Check each statement against the SQL interface page and reply yes or no for each, quoting verbatim the words on the page that decide it: (a) The standalone JAR's server listens on TCP port 5433 by default. (b) When NAME is left out, the table name comes from the filename stem. (c) The server handles authentication in trust mode.

··· EXCERPTED PASSAGE

Liking cljdoc? Tell your friends :D

SQL Interface

Stratum includes a PostgreSQL wire protocol (pgwire) server that accepts standard SQL queries from any PostgreSQL-compatible client.

Overview

psql / DBeaver / JDBC / psycopg2
         │
         │  PostgreSQL wire protocol v3
         ▼
    server.clj (pgwire)
         │
         │  SQL string
         ▼
      sql.clj (JSqlParser)
         │
         │  Stratum query map
         ▼
     query.clj (execution)

The server speaks the PostgreSQL wire protocol (version 3), handling authentication (trust mode), query parsing, parameter binding, and result serialization. Any client that can connect to PostgreSQL can connect to Stratum.

Starting the Server

Standalone JAR

Download the release JAR and run with Java 21+:

java --add-modules jdk.incubator.vector -jar stratum-standalone.jar [options]

Options:

Flag	Default	Description
`--port N`	5432	TCP port to listen on
`--data-dir DIR`	`~/.local/share/stratum`	Directory for per-file index stores
`--index NAME:FILE`	—	Pre-index FILE and register as table NAME
`--demo`	—	Load synthetic demo tables (lineitem, taxi)

NAME is optional — omitting it derives the table name from the filename stem:

# Start server, auto-index two files
java --add-modules jdk.incubator.vector -jar stratum-standalone.jar \
  --index orders:/data/orders.csv \
  --index events:/data/events.parquet \
  --port 5432

# Short form: table name derived from filename
java --add-modules jdk.incubator.vector -jar stratum-standalone.jar \
  --index /data/orders.csv        # registers as "orders"

# Demo mode
java --add-modules jdk.incubator.vector -jar stratum-standalone.jar --demo

From Clojure CLI

# Demo mode
clj -M:server --demo

# Pre-index files
clj -M:server --index orders:/data/orders.csv --index /data/events.parquet

# Custom data directory and port
clj -M:server --data-dir /mnt/analytics --port 5433

From Clojure API

(require '[stratum.api :as st])

······
··· MATERIAL PROVIDED

Relaxed surfaces of Y10N12Hf (I4mm)

Miller indices refer to the conventional cell with roughly a = 3.4 Å, c = 115.0 Å. A slab's termination, or an adsorbate's site, needn't be the most stable one. Unless it was free, the lattice is the bulk crystal's, which may come from another functional.

A (001) slab (2 Hf, 24 N and 20 Y atoms), relaxed in r2SCAN with the first 38 atoms held:
46
Lattice="3.4231 0 0 0 3.4231 0 0 0 70.2404" pbc="T T F"
Y 0 0 12.573
N 1.712 1.712 12.696
Y 1.712 1.712 15.05
N 0 0 15.175
Y 0 0 17.515
N 1.712 1.712 17.646
Y 1.712 1.712 20.017
N 0 0 20.207
Hf 0 0 22.391
N 1.712 1.712 22.39
N 0 0 24.581
Y 1.712 1.712 24.76
N 1.712 1.712 27.145
Y 0 0 27.24
N 0 0 29.612
Y 1.712 1.712 29.682
Y 0 0 32.132
N 1.712 1.712 32.089
N 0 0 34.558
Y 1.712 1.712 34.583
Y 0 0 37.035
N 1.712 1.712 37.026
N 0 0 39.493
Y 1.712 1.712 39.488
Y 0 0 41.941
N 1.712 1.712 41.96
N 0 0 44.429
Y 1.712 1.712 44.393
Y 0 0 46.845
N 1.712 1.712 46.9
Y 1.712 1.712 49.299
N 0 0 49.377
Y 0 0 51.746
N 1.712 1.712 51.846
Y 1.712 1.712 54.23
N 0 0 54.389
Hf 0 0 56.606
N 1.712 1.712 56.614
Y 0 0 7.76
N 1.712 1.712 7.806
N 0 0 10.15
Y 1.712 1.712 10.15
N 0 0 58.738
Y 1.712 1.712 58.949
N 1.712 1.712 61.519
N 1.712 1.712 62.627

A (110) slab (10 Hf, 120 N and 100 Y atoms), relaxed in r2SCAN:
230
Lattice="4.841 0 0 -2.4205 57.4631 0 0 0 24.982" pbc="T T F"
Y 2.42 22.05 7.65
Y 0 24.492 7.644
Y 2.42 26.927 7.644
Y 0 29.365 7.644
Y 2.42 31.803 7.644
Y 0 34.24 7.644
Y 2.42 36.677 7.644
Y 0 39.113 7.643
Y 2.42 41.558 7.648
N 0 2.636 7.727
Y 2.42 2.57 7.702
Y 0 5.006 7.67
N 2.42 5.156 7.703
Y 2.42 7.478 7.657
N 0 7.622 7.691
Y 0 9.927 7.665
N 2.42 10.086 7.708
Y 2.42 12.458 7.718
N 0 12.669 7.749
N 0 16.921 7.74
Y 2.42 17.117 7.715
N 2.42 19.509 7.693
Y 0 19.625 7.664
N 0 21.964 7.674
N 2.42 24.439 7.676
N 0 26.895 7.679
N 2.42 29.351 7.681
N 0 31.805 7.681
N 2.42 34.259 7.68
N 0 36.717 7.678
N 2.42 39.176 7.675
N 0 41.653 7.675
Y 0 43.996 7.667
N 2.42 44.115 7.705
Y 2.42 46.506 7.734
Y 0 0.2 7.804
N 2.42 0.341 7.825
N 0 46.675 7.77
N 2.42 53.797 7.818
N 2.42 54.916 7.811
N 0 50.884 7.887
Y 2.42 51.114 7.872
Hf 0 14.79 8.038
N 2.42 14.79 7.998
N 2.42 48.854 8.024
Hf 0 48.832 8.096
N 0 5.099 10.022
Y 0 7.477 10.043
N 2.42 7.56 10.019
Y 2.42 9.928 10.048
N 0 10.004 10.024
N 0 19.575 10.015
N 2.42 22.018 10.007
Y 0 22.052 10.042
N 0 24.467 10.007
Y 2.42 24.483 10.038
Y 0 26.923 10.038
N 2.42 26.913 10.01
N 0 29.358 10.011
Y 2.42 29.363 10.038
Y 0 31.804 10.038
N 2.42 31.803 10.011
N 0 34.249 10.011
Y 2.42 34.244 10.038
Y 0 36.684 10.038
N 2.42 36.694 10.009
N 0 39.141 10.006
Y 2.42 39.12 10.038
Y 0 41.548 10.04
N 2.42 41.591 10.009
N 0 44.038 10.024
Y 2.42 0.049 10.092
N 0 0.241 10.06
Y 0 2.57 10.101
N 2.42 2.648 10.063
Y 2.42 5.02 10.057
Y 0 12.359 10.122
N 2.42 12.538 10.083
N 0 14.788 10.142
N 2.42 17.046 10.078
Y 0 17.212 10.124
Y 2.42 19.621 10.05
Y 2.42 43.974 10.05
Y 0 46.389 10.136
N 2.42 46.573 10.094
N 2.42 51.008 10.127
Hf 2.42 14.793 10.182
N 0 48.846 10.188
Hf 2.42 48.839 10.236
Y 0 51.355 10.167
N 0 53.82 10.196
N 0 54.95 10.193
Y 0 0.023 12.491
N 2.42 0.253 12.491
Y 2.42 2.54 12.491
N 0 2.644 12.491
Y 0 5.023 12.491
N 2.42 5.135 12.491
Y 2.42 7.48 12.491
N 0 7.568 12.491
Y 0 9.902 12.491
N 2.42 10.006 12.491
Y 2.42 12.388 12.491
N 0 12.557 12.491
Hf 0 14.792 12.491
N 2.42 14.787 12.491
N 0 17.031 12.491
Y 2.42 17.187 12.491
Y 0 19.646 12.491
N 2.42 19.585 12.491
N 0 22.018 12.491
Y 2.42 22.052 12.491
Y 0 24.487 12.491
N 2.42 24.468 12.491
N 0 26.911 12.491
Y 2.42 26.923 12.491
Y 0 29.363 12.491
N 2.42 29.357 12.491
N 0 31.803 12.491
Y 2.42 31.804 12.491
Y 0 34.245 12.491
N 2.42 34.248 12.491
N 0 36.694 12.491
Y 2.42 36.684 12.491
Y 0 39.117 12.491
N 2.42 39.138 12.491
Y 2.42 41.544 12.491
N 0 41.589 12.491
Y 0 43.943 12.491
N 2.42 44.034 12.491
Y 2.42 46.408 12.491
N 0 46.58 12.491
Hf 0 48.857 12.491
N 2.42 48.858 12.491
N 0 50.985 12.491
Y 2.42 51.316 12.491
N 2.42 53.796 12.491
N 2.42 54.929 12.491
Hf 2.42 48.839 14.746
N 0 14.788 14.84
Hf 2.42 14.793 14.8
Y 0 46.389 14.846
N 0 48.846 14.794
Y 0 51.355 14.815
N 0 53.82 14.786
N 0 54.95 14.789
Y 2.42 0.049 14.89
N 0 0.241 14.922
Y 0 2.57 14.881
N 2.42 2.648 14.919
Y 2.42 5.02 14.925
Y 0 7.477 14.939
Y 2.42 9.928 14.934
Y 0 12.359 14.86
N 2.42 12.538 14.899
N 2.42 17.046 14.904
Y 0 17.212 14.858
Y 2.42 19.621 14.932
Y 0 22.052 14.94
Y 2.42 24.483 14.944
Y 0 26.923 14.944
Y 2.42 29.363 14.944
Y 0 31.804 14.944
Y 2.42 34.244 14.944
Y 0 36.684 14.944
Y 2.42 39.12 14.944
Y 0 41.548 14.942
Y 2.42 43.974 14.932
N 2.42 46.573 14.888
N 2.42 51.008 14.855
N 0 5.099 14.96
N 2.42 7.56 14.963
N 0 10.004 14.958
N 0 19.575 14.967
N 2.42 22.018 14.975
N 0 24.467 14.975
N 2.42 26.913 14.972
N 0 29.358 14.971
N 2.42 31.803 14.971
N 0 34.249 14.971
N 2.42 36.694 14.973
N 0 39.141 14.976
N 2.42 41.591 14.973
N 0 44.038 14.958
Hf 0 14.79 16.944
Hf 0 48.832 16.886
N 2.42 14.79 16.984
N 2.42 48.854 16.958
N 0 50.884 17.095
Y 2.42 51.114 17.11
Y 0 0.2 17.178
N 2.42 0.341 17.157
N 0 12.669 17.233
N 0 16.921 17.242
Y 2.42 46.506 17.248
N 0 46.675 17.212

······

*SOLUTION*.
(a) No: "`--port N`	5432	TCP port to listen on"
(b) Yes: "omitting it derives the table name from the filename stem"
(c) Yes: "handling authentication (trust mode)"